Yesterday and today we investigated more the last issue reported in #57352, which stated:
even the new, Python-based hwsAna software interrupts the images acquisition and/or the wavefronts generation after one or two iterations, for reasons that are not clear (especially now that Matlab is out of the picture); this has to be studied offline as well.
The tests we did did not involve Metatron, as it was already working (the other issue reported in such entry has not been addressed yet), but they involved only the chain PyHWS (online VPM process) -> hwsAna.py (local script).

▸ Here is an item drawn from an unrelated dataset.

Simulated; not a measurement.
{"formula": "Ba3Sc2S6", "space_group": "I4/mmm", "property": "quasiparticle band gap", "method": {"name": "G₀W₀ from r²SCAN, without phonons or spin–orbit coupling, but for the values that name the coupling", "program": "dft", "known_error": "In our tests on 44 semiconductors without heavy atoms, none an oxide, G₀W₀ from r²SCAN missed the measured band gap by 0.15 eV on average, and was more often too wide."}, "notes": ["For the gap with spin–orbit coupling, each band edge is moved as the coupling moves it in r²SCAN.", "Excitons absorb light below this gap: by some tens of meV in a covalent semiconductor, by up to several tenths of an eV in an oxide, and by 1 to 4 eV where molecular ions or separate groups, such as NO₂⁻ or VO₄³⁻, hold them.", "The DFT code gives the quasiparticle levels, and our own scripts extrapolate them in plane waves and k-points and interpolate them onto a denser mesh of k-points.", "Coordinates of k are in the reciprocal axes of the conventional cell."], "caution": "The crystal's structure or ground state is in some doubt; see the notes after the results.", "values": {"band_gap_eV": 2.43, "gap_type": "direct", "valence_top_at": "zone-boundary point k = (0.5, 0.5, 0)", "conduction_bottom_at": "zone-boundary point k = (0.5, 0.5, 0)", "least_direct_gap_eV": 2.43, "numerical_error_eV": 0.07, "quasiparticle_weight_at_valence_top": 0.76, "quasiparticle_weight_at_conduction_bottom": 0.79, "gap_between_the_same_states_in_r²SCAN_eV": 1.37, "gap_between_the_same_states_with_bare_exchange_eV": 8.2, "band_gap_with_spin_orbit_eV": 2.43, "least_direct_gap_with_spin_orbit_eV": 2.43}, "structure": {"cell": {"a": 4.927, "c": 24.814}, "sites": [["Ba", "2a", 0, 0, 0], ["Ba", "4e", 0, 0, 0.1758], ["Sc", "4e", 0, 0, 0.3971], ["S", "4e", 0, 0, 0.301], ["S", "8g", 0, 0.5, 0.0826]], "relaxed_in": "r²SCAN+rVV10", "starting_structure": "a calculated one from the Alexandria database"}, "ground_state": {"method": "r²SCAN+rVV10", "program": "dft", "energy_above_hull_meV_per_atom": 55, "band_gap_eV": 1.3, "magnetic_order": "none"}, "notes_on_the_results": {"notes": ["G₀W₀ starts from r²SCAN without rVV10, whose gap on this structure is 1.37 eV.", "On 49 k-points, with the screening and the empty bands cut off at 100 eV, G₀W₀'s gap is an unconverged 2.28 eV. Extrapolating the mesh, from 25 and 49 points, changes that by −0.01 eV. Extrapolating the basis, by runs with harder PAW files and cutoffs of up to 260 eV on a coarser mesh, and by a remainder that is fitted to higher cutoffs in small cells, changes it by +0.16 eV. An edge lies between the mesh's points, where the correction is interpolated. The numerical error is about ±0.07 eV, mostly from the basis.", "Spin–orbit coupling changes r²SCAN's gap by under 0.02 eV.", "The remaining notes are on the crystal's structure and ground state.", "The crystal lies 55 meV per atom above another structure of this formula, one from our own calculations in space group R-3c."]}, "run_times": {"this_property": ["G₀W₀@r²SCAN quasiparticle energies with their ground state, 3 runs (11 atoms): from 26 s (25 k-points, 728 bands, 100 eV screening cutoff) to 52 s (16 k-points, 780 bands, 105 eV screening cutoff) on 4 vCPUs (AMD EPYC), summing to 1.7 min.", "G₀W₀@r²SCAN quasiparticle energies with their ground state, 2 runs (11 atoms): 57 s (49 k-points, 728 bands, 100 eV screening cutoff) and 57 s (16 k-points, 1,494 bands, 165 eV screening cutoff) on 16 vCPUs.", "G₀W₀@r²SCAN quasiparticle energies with their ground state (11 atoms, 16 k-points, 2,912 bands, 260 eV screening cutoff): 62 s on 60 vCPUs (AMD EPYC).", "r²SCAN+rVV10 single point with band energies, 2 runs (11 atoms, 49 k-points): 5 s (bands at 1 k-point) and 9 s (bands at 16 k-points) on 4 vCPUs (AMD EPYC).", "r²SCAN single point, 2 runs (11 atoms): 6 s (49 k-points) and 10 s (128 k-points) on 4 vCPUs.", "r²SCAN single point with band energies, 3 runs (11 atoms, 49 k-points): from 8 s (bands at 10 k-points) to 13 s (bands at 49 k-points) on 4 vCPUs, summing to 30 s.", "r²SCAN+SOC single point with band energies (11 atoms, 49 k-points, with a search for the band edges over many further k-points): 14 s on 16 vCPUs (AMD EPYC).", "r²SCAN single point with band energies (11 atoms, 49 k-points, bands at 1 k-point): 7 s on 4 vCPUs (AMD EPYC).", "Together these used 1.8 vCPU-hours."]}}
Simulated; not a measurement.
{"material": "Cu3Sn", "structure_type": "space group Pmmn", "space_group": "Pmmn (59)", "method": "Plane-wave PAW DFT, on a perfect, fully ordered crystal. r²SCAN, PBEsol and RPBE each relaxed it at 0 K within its space group, and searched its primitive cell for a lower electronic or magnetic state. Each keeps its own lattice. The main method is r²SCAN, whose lattice and moments any further method takes, with no such search. Spin–orbit coupling is left out unless it's named. The values are thermal means at 295 K over the interpolated bands' Fermi surface, of both spins. ρλ is the resistivity times the mean free path if every state has the same path, and at equal specularity and reflection a lower one usually means that walls and grain boundaries cost less. Its mean is that of the mean conductivity. The ballistic conductance is per area of the named plane. Sheets are counted in the double-zone scheme where the space group sticks bands together. A separate HSE06 run did search for a lower state, and the doubts give its result. These values have no lab check of their own.", "conventional_cell_by_method": {"r²SCAN": {"a_A": 4.2833, "b_A": 5.4686, "c_A": 4.7876}, "PBEsol": {"a_A": 4.2585, "b_A": 5.4342, "c_A": 4.7771}, "RPBE": {"a_A": 4.3788, "b_A": 5.6007, "c_A": 4.9321}}, "primitive_cell_in_r²SCAN": {"vectors_A": [[4.2833, 0.0, 0.0], [0.0, 5.4686, 0.0], [0.0, 0.0, 4.7876]], "fractional_sites": [["Cu", 0.0, 0.0, 0.201], ["Cu", 0.5, 0.5, 0.799], ["Cu", 0.0, 0.2531, 0.6552], ["Cu", 0.0, 0.7469, 0.6552], ["Cu", 0.5, 0.7531, 0.3448], ["Cu", 0.5, 0.2469, 0.3448], ["Sn", 0.0, 0.5, 0.1577], ["Sn", 0.5, 0.0, 0.8423]]}, "by_method": {"r²SCAN": {"rho_lambda_1e-16_ohm_m2": {"along a": 9.47, "along b": 9.42, "along c": 10.2, "mean": 9.7}, "ballistic_conductance_1e15_S_m2": {"(001)": 0.735, "(100)": 0.746, "(010)": 0.802, "(110)": 0.796, "(101)": 0.784, "(011)": 0.759, "(111)": 0.78, "mean over all planes": 0.773}, "area_of_both_spins_per_A2": 31.5, "mean_speed_1e5_m_s": 11.2, "states_per_eV_and_atom": 0.25}, "PBEsol": {"rho_lambda_1e-16_ohm_m2": {"along a": 9.37, "along b": 9.31, "along c": 10.2, "mean": 9.6}, "ballistic_conductance_1e15_S_m2": {"(001)": 0.74, "(100)": 0.755, "(010)": 0.811, "(110)": 0.803, "(101)": 0.792, "(011)": 0.766, "(111)": 0.787, "mean over all planes": 0.781}, "area_of_both_spins_per_A2": 31.8, "mean_speed_1e5_m_s": 10.8, "states_per_eV_and_atom": 0.259}, "RPBE": {"rho_lambda_1e-16_ohm_m2": {"along a": 10.0, "along b": 10.3, "along c": 11.0, "mean": 10.4}, "ballistic_conductance_1e15_S_m2": {"(001)": 0.685, "(100)": 0.71, "(010)": 0.741, "(110)": 0.739, "(101)": 0.735, "(011)": 0.705, "(111)": 0.725, "mean over all planes": 0.721}, "area_of_both_spins_per_A2": 29.4, "mean_speed_1e5_m_s": 10.4, "states_per_eV_and_atom": 0.273}, "r²SCAN with spin–orbit coupling": {"rho_lambda_1e-16_ohm_m2": {"along a": 9.52, "along b": 9.54, "along c": 10.3, "mean": 9.79}, "ballistic_conductance_1e15_S_m2": {"(001)": 0.729, "(100)": 0.741, "(010)": 0.791, "(110)": 0.79, "(101)": 0.778, "(011)": 0.752, "(111)": 0.773, "mean over all planes": 0.766}, "area_of_both_spins_per_A2": 31.2, "mean_speed_1e5_m_s": 11.1, "states_per_eV_and_atom": 0.251}, "LAK": {"rho_lambda_1e-16_ohm_m2": {"along a": 9.54, "along b": 9.34, "along c": 10.3, "mean": 9.72}, "ballistic_conductance_1e15_S_m2": {"(001)": 0.732, "(100)": 0.737, "(010)": 0.804, "(110)": 0.798, "(101)": 0.779, "(011)": 0.758, "(111)": 0.779, "mean over all planes": 0.772}, "area_of_both_spins_per_A2": 31.5, "mean_speed_1e5_m_s": 11.1, "states_per_eV_and_atom": 0.251}, "TASK": {"rho_lambda_1e-16_ohm_m2": {"along a": 9.52, "along b": 9.48, "along c": 10.3, "mean": 9.76}, "ballistic_conductance_1e15_S_m2": {"(001)": 0.73, "(100)": 0.742, "(010)": 0.795, "(110)": 0.792, "(101)": 0.779, "(011)": 0.754, "(111)": 0.775, "mean over all planes": 0.768}, "area_of_both_spins_per_A2": 31.3, "mean_speed_1e5_m_s": 11.8, "states_per_eV_and_atom": 0.237}, "HSE06": {"rho_lambda_1e-16_ohm_m2": {"along a": 9.62, "along b": 9.73, "along c": 10.6, "mean": 9.96}, "ballistic_conductance_1e15_S_m2": {"(001)": 0.714, "(100)": 0.733, "(010)": 0.776, "(110)": 0.778, "(101)": 0.765, "(011)": 0.738, "(111)": 0.76, "mean over all planes": 0.753}, "area_of_both_spins_per_A2": 30.7, "mean_speed_1e5_m_s": 13.0, "states_per_eV_and_atom": 0.211}}, "mean_rho_lambda": {"range_across_methods_as_percent_of_their_mean": 8.2, "over_copper's_in_the_same_functional": {"r²SCAN": 1.48, "PBEsol": 1.47, "RPBE": 1.5, "r²SCAN with spin–orbit coupling": 1.49, "LAK": 1.47, "TASK": 1.49, "HSE06": 1.51}}, "sheets_in_r²SCAN_at_0_K_with_at_least_1_percent_of_the_area": [{"copies": 1, "form": "open", "percent_of_the_area": 81.0, "mean_speed_1e5_m_s": 11.0}, {"copies": 2, "form": "closed, around holes", "percent_of_the_area": 17.0, "mean_speed_1e5_m_s": 11.9}, {"copies": 2, "form": "closed, around holes", "percent_of_the_area": 1.9, "mean_speed_1e5_m_s": 10.0}], "percent_of_the_projected_states_within_0.1_eV_of_the_Fermi_level_in_r²SCAN": {"Cu s": 13, "Cu p": 12, "Cu d": 29, "Sn s": 6, "Sn p": 40}, "notes_on_the_results": {"doubts": ["In HSE06 the program warned of a possible lower state, with a gap or unpaired spins, though true metals can get that warning too. A search of the primitive cell found none."]}, "run_times": ["r²SCAN relaxation of the crystal, with a search for lower electronic states, in the DFT code (8 atoms): 171 s on 32 vCPUs (Intel Xeon).", "PBEsol relaxation of the crystal, with a search for lower electronic states, in the DFT code (8 atoms): 73 s on 32 vCPUs (AMD EPYC).", "RPBE relaxation of the crystal, with a search for lower electronic states, in the DFT code (8 atoms): 107 s on 32 vCPUs (Intel Xeon).", "r²SCAN Fermi surface, in the DFT code (8 atoms): 48 s on 16 vCPUs (AMD EPYC 9755).", "PBEsol Fermi surface, in the DFT code (8 atoms): 15 s on 16 vCPUs (AMD EPYC).", "RPBE Fermi surface, in the DFT code (8 atoms): 27 s on 16 vCPUs (AMD EPYC).", "r²SCAN with spin–orbit coupling Fermi surface, in the DFT code (8 atoms): 176 s on 16 vCPUs (Intel Xeon).", "LAK Fermi surface, in the DFT code (8 atoms): 56 s on 16 vCPUs (Intel Xeon).", "TASK Fermi surface, in the DFT code (8 atoms): 37 s on 16 vCPUs (Intel Xeon 6975P-C).", "HSE06 Fermi surface, in the DFT code (8 atoms): 101 s on 16 vCPUs (AMD EPYC 9R45).", "HSE06 Fermi surface after a search for lower electronic states, in the DFT code (8 atoms): 238 s on 16 vCPUs (AMD EPYC 9R45)."]}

We found out that the issue was due to the fact that PyHWS called the hwsAna script with a p = subprocess.Popen call that, even if supposedly asynchronous and in separate shell (shell=True), ended abruptly after a number of seconds, killing the child process (hwsAna); we added to the cm handler a p.wait() instruction, therefore explicitly waiting for the child process to end before moving on; this had the result of making hwsAna to survive, but killing the PyHWS process as it is clearly a blocking instruction.
In the end, we changed the cm handler of PyHWS, which now uses a more basic os.system() call, and the script is explicitly called in the background (using the standard '&'). This had the dual effect of having both PyHWS and hwsAna survive.
We did a few tests and they were all successful but the last, long one we launched, where a new, different kind of issue arose: we got up to wavefront acquisition #90, where the HWS (the DET one) stopped acquiring the images at number 42 (of 100), thus stopping there without generating the wavefront nor carrying on acquiring the images. Despite this new issue, the hwsAna process was still alive on servertcs1. At the same time, the HWS was not visible online (via the tcsImage.py script).
We decided to kill the hwsAna process, but still after that the HWS was not visible online.
We will continue to study this issue offline.